▸ **Task to carry out**
According to the article on Colgate-Palmolive's first-quarter 2019 results, what was the company's operating profit for the period?

▸ **Text block**
------------

By Publications Checkout
Colgate-Palmolive Company Sees Net Sales Fall In First Quarter Of 2019

The Colgate-Palmolive Company has reported worldwide net sales of $3,884 million in the first quarter of 2019, a decrease of 3% compared to the first quarter of 2018.

The group’s global unit volume rose by 1%, and prices rose by 2% in the period, however, foreign exchange had a negative 6% impact on profits.

Colgate also revealed that organic net sales, excluding the impact of foreign exchange, acquisitions and divestments) increased by 3%.

Operating profit fell to $879 million for the period, compared to $983 million in the first quarter of last year, stalling somewhat as the group implements its Global Growth and Efficiency Program.

Broad-Based Growth

“We are pleased with the improvement in organic sales growth this quarter and that the growth was broad-based, with emerging markets and developed markets each growing 3%,” Noel Wallace, president and CEO, said.


“We believe our plans to accelerate growth are beginning to pay off, as the stronger organic sales growth we delivered in the quarter had a better balance between pricing and volume growth than we saw in the fourth quarter of 2018. This growth was led by our toothpaste and Hill's businesses,” Wallace continued.

------------

▸ **Excerpted records**
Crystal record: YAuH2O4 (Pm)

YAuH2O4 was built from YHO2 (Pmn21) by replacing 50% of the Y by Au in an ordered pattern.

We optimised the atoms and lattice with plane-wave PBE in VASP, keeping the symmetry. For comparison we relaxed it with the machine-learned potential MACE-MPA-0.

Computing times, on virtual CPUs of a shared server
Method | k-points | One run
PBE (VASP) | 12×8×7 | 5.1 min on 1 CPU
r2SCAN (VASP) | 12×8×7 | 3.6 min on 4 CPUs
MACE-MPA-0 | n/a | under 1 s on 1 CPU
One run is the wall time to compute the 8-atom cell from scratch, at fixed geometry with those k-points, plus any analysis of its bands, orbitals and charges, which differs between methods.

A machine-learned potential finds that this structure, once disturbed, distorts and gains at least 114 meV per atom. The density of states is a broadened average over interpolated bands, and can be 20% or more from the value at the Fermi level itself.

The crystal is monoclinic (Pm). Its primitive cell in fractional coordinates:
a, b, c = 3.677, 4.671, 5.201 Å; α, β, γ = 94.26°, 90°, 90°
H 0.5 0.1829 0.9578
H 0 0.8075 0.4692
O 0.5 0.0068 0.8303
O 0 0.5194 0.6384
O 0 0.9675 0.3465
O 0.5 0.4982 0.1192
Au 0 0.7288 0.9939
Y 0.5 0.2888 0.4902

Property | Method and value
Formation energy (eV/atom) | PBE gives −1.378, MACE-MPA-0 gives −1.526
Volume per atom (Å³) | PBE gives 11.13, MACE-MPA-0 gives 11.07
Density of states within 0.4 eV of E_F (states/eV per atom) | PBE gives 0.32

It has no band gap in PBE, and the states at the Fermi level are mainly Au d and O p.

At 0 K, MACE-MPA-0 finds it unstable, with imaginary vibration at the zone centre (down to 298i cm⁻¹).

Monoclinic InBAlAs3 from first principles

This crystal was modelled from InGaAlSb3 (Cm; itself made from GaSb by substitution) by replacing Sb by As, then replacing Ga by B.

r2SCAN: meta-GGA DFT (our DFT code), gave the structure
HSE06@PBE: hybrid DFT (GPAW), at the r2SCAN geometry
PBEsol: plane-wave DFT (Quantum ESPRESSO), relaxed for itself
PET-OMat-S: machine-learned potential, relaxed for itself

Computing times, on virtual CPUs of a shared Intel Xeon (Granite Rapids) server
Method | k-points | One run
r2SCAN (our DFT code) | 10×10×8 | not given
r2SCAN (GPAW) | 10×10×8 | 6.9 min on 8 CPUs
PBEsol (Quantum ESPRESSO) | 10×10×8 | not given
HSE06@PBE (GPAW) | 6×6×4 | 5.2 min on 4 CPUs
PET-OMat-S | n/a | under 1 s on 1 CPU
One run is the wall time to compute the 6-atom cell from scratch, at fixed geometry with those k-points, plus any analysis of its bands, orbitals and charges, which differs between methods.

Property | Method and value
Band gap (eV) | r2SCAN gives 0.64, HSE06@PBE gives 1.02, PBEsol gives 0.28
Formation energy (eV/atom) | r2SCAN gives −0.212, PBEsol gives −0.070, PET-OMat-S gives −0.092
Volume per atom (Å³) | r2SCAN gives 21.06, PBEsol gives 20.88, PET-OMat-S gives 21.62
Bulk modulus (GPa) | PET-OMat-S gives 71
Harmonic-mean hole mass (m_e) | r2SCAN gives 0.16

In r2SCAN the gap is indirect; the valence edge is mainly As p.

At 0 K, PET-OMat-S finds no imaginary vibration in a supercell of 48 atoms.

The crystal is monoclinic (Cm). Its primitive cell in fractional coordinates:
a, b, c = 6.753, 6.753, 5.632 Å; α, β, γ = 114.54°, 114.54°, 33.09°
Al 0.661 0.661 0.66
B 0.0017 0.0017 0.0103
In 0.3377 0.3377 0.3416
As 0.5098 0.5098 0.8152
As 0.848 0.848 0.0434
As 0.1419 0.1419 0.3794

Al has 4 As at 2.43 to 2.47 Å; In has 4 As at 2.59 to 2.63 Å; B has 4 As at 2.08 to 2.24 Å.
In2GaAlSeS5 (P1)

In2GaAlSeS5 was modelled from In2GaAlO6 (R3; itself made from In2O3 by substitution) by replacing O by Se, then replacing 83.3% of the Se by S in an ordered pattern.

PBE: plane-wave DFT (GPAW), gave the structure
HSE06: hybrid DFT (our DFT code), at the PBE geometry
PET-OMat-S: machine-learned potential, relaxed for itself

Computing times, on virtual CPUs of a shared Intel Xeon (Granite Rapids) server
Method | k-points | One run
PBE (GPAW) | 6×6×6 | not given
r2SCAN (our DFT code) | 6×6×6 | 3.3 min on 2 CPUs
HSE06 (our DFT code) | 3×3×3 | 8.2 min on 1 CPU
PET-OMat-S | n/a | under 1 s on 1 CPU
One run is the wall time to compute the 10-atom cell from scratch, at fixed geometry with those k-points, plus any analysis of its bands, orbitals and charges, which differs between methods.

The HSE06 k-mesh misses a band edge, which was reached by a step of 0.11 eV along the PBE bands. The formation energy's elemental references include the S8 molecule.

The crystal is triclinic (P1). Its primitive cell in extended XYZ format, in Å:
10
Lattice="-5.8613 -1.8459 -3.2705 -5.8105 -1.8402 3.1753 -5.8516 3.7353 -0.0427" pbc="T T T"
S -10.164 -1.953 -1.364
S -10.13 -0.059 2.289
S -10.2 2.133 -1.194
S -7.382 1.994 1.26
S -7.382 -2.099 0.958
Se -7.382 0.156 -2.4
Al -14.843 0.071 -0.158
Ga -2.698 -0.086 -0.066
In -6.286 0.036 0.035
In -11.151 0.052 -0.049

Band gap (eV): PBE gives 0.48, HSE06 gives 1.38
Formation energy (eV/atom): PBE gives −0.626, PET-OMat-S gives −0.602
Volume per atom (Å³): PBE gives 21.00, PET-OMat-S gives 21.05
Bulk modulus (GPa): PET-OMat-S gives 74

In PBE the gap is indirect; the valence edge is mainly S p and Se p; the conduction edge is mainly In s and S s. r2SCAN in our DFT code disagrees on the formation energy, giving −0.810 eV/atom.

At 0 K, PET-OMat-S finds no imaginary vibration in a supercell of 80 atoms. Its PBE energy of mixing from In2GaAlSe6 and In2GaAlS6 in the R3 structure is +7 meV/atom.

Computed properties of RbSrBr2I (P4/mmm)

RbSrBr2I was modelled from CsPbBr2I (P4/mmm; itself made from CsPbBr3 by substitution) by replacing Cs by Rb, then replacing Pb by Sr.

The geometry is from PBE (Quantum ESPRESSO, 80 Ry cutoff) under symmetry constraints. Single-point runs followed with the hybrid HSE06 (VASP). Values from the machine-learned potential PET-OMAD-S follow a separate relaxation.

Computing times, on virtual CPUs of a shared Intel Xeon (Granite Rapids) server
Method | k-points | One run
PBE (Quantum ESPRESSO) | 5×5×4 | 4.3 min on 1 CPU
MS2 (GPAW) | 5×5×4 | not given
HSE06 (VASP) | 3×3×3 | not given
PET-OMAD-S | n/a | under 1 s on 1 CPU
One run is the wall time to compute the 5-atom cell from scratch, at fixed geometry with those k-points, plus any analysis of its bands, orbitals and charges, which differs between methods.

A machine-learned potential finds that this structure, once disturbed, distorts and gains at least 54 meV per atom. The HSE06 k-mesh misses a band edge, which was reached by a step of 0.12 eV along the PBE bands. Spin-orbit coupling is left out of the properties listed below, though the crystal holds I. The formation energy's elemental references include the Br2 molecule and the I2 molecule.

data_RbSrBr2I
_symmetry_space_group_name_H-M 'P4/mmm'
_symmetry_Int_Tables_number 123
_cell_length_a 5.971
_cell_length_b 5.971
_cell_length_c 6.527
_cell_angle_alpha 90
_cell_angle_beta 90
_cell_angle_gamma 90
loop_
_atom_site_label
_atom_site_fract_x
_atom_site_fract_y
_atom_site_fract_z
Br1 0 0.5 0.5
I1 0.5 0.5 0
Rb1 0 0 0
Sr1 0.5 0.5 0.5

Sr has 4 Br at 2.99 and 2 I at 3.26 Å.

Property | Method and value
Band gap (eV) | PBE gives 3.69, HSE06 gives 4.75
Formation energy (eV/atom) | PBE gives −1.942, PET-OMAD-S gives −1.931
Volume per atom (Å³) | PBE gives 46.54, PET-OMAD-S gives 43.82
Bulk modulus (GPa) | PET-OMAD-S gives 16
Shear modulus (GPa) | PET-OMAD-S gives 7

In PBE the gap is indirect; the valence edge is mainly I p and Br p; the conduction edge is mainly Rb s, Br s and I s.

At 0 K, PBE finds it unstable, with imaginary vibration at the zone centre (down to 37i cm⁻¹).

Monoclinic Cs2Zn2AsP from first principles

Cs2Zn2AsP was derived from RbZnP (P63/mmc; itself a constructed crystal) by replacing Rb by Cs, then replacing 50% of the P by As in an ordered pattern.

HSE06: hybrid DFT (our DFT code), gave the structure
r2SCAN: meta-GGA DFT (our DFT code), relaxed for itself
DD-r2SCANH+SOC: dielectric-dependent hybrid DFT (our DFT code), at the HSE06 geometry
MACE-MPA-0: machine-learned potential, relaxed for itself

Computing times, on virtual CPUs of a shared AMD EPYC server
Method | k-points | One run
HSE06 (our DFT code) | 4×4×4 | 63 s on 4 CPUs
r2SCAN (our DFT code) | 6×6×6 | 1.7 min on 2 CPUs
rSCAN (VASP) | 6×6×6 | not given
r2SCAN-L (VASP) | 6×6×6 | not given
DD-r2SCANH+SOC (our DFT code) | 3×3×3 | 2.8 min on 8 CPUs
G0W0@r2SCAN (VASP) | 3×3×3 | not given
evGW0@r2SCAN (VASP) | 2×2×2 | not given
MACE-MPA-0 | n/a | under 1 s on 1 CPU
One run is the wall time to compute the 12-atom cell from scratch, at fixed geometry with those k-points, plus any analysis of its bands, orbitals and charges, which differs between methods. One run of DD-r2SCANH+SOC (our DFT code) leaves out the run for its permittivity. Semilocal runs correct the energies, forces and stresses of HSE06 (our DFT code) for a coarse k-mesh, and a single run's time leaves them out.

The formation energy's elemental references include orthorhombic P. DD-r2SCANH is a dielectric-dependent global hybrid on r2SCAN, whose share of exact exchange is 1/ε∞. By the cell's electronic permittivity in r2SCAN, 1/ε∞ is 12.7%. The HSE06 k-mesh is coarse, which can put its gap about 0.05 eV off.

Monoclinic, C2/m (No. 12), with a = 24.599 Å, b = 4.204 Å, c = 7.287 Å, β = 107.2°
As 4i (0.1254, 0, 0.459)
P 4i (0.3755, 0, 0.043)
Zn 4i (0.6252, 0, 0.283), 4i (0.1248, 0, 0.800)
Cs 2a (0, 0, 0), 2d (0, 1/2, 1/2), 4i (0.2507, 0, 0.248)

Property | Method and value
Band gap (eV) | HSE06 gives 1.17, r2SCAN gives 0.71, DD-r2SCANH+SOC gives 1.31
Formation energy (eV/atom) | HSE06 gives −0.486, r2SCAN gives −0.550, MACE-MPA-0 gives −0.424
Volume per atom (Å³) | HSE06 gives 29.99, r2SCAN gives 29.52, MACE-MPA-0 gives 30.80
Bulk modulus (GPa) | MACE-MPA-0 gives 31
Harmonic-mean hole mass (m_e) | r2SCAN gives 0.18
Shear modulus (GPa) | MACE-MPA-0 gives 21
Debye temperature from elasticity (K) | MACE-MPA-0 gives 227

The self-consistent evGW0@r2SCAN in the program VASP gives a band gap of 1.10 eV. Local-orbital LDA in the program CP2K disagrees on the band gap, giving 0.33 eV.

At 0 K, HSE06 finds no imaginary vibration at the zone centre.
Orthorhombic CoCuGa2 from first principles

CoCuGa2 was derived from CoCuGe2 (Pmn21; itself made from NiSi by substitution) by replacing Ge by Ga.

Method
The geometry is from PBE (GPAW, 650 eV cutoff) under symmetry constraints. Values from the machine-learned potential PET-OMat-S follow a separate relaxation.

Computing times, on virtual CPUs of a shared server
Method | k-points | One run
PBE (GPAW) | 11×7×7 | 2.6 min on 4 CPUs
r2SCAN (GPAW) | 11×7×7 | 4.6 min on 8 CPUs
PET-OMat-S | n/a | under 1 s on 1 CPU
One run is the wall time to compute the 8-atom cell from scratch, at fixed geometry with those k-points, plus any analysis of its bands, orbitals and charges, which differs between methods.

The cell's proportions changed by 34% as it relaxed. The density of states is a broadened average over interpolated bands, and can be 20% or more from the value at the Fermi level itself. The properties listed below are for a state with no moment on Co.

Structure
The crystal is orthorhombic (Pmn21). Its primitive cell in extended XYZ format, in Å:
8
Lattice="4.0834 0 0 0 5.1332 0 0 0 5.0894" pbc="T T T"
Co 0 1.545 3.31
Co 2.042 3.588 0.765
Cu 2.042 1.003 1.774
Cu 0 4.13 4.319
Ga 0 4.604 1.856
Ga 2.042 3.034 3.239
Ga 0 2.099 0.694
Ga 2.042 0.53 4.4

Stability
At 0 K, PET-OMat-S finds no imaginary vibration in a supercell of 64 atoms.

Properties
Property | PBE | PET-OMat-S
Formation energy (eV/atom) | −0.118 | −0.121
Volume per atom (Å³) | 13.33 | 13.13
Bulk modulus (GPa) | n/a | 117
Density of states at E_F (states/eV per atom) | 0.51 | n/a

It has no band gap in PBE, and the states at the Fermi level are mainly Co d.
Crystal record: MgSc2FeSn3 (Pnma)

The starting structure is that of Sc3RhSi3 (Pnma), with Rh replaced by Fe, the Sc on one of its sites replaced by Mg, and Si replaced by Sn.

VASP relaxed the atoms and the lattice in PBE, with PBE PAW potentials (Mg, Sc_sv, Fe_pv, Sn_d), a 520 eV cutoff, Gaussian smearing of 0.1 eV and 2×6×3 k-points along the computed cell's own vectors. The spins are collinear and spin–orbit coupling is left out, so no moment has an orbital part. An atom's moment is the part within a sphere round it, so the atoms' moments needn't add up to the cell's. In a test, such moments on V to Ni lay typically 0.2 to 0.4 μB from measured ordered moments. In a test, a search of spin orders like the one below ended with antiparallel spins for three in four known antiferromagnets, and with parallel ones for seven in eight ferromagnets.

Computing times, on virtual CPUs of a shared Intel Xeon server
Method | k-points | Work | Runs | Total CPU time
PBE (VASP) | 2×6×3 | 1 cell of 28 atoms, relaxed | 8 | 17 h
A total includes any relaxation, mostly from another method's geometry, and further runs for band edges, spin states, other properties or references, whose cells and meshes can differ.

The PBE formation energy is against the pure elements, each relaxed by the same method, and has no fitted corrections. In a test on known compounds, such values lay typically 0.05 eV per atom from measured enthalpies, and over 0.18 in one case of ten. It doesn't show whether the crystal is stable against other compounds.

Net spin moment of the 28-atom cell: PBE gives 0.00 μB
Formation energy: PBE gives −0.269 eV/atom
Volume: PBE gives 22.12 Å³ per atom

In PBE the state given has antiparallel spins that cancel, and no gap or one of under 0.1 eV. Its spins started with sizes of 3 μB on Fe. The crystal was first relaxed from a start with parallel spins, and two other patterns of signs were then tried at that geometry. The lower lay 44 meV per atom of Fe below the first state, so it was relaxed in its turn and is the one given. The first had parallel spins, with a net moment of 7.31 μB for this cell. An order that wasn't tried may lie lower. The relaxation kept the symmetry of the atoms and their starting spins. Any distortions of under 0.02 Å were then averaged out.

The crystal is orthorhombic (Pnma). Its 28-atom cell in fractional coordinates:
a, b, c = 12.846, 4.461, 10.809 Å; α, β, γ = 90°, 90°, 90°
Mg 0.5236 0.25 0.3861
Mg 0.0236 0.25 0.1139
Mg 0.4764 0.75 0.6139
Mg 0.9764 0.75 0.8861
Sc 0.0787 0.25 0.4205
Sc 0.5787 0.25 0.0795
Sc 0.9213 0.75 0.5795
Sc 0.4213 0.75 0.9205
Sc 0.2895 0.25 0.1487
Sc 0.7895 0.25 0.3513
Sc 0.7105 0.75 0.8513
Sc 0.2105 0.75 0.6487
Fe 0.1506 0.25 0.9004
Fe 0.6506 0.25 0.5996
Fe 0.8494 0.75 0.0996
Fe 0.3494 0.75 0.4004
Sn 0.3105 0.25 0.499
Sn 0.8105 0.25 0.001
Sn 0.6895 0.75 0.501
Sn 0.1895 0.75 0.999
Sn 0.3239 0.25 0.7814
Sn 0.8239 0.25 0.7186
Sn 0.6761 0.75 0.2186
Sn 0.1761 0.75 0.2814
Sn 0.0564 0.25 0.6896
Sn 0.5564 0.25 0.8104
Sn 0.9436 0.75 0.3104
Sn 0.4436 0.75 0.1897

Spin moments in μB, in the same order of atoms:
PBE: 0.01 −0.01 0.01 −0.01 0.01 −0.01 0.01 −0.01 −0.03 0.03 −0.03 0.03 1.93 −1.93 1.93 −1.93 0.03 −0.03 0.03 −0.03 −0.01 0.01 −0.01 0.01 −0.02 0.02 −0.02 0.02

------------

▸ **Problem solution**
$879 million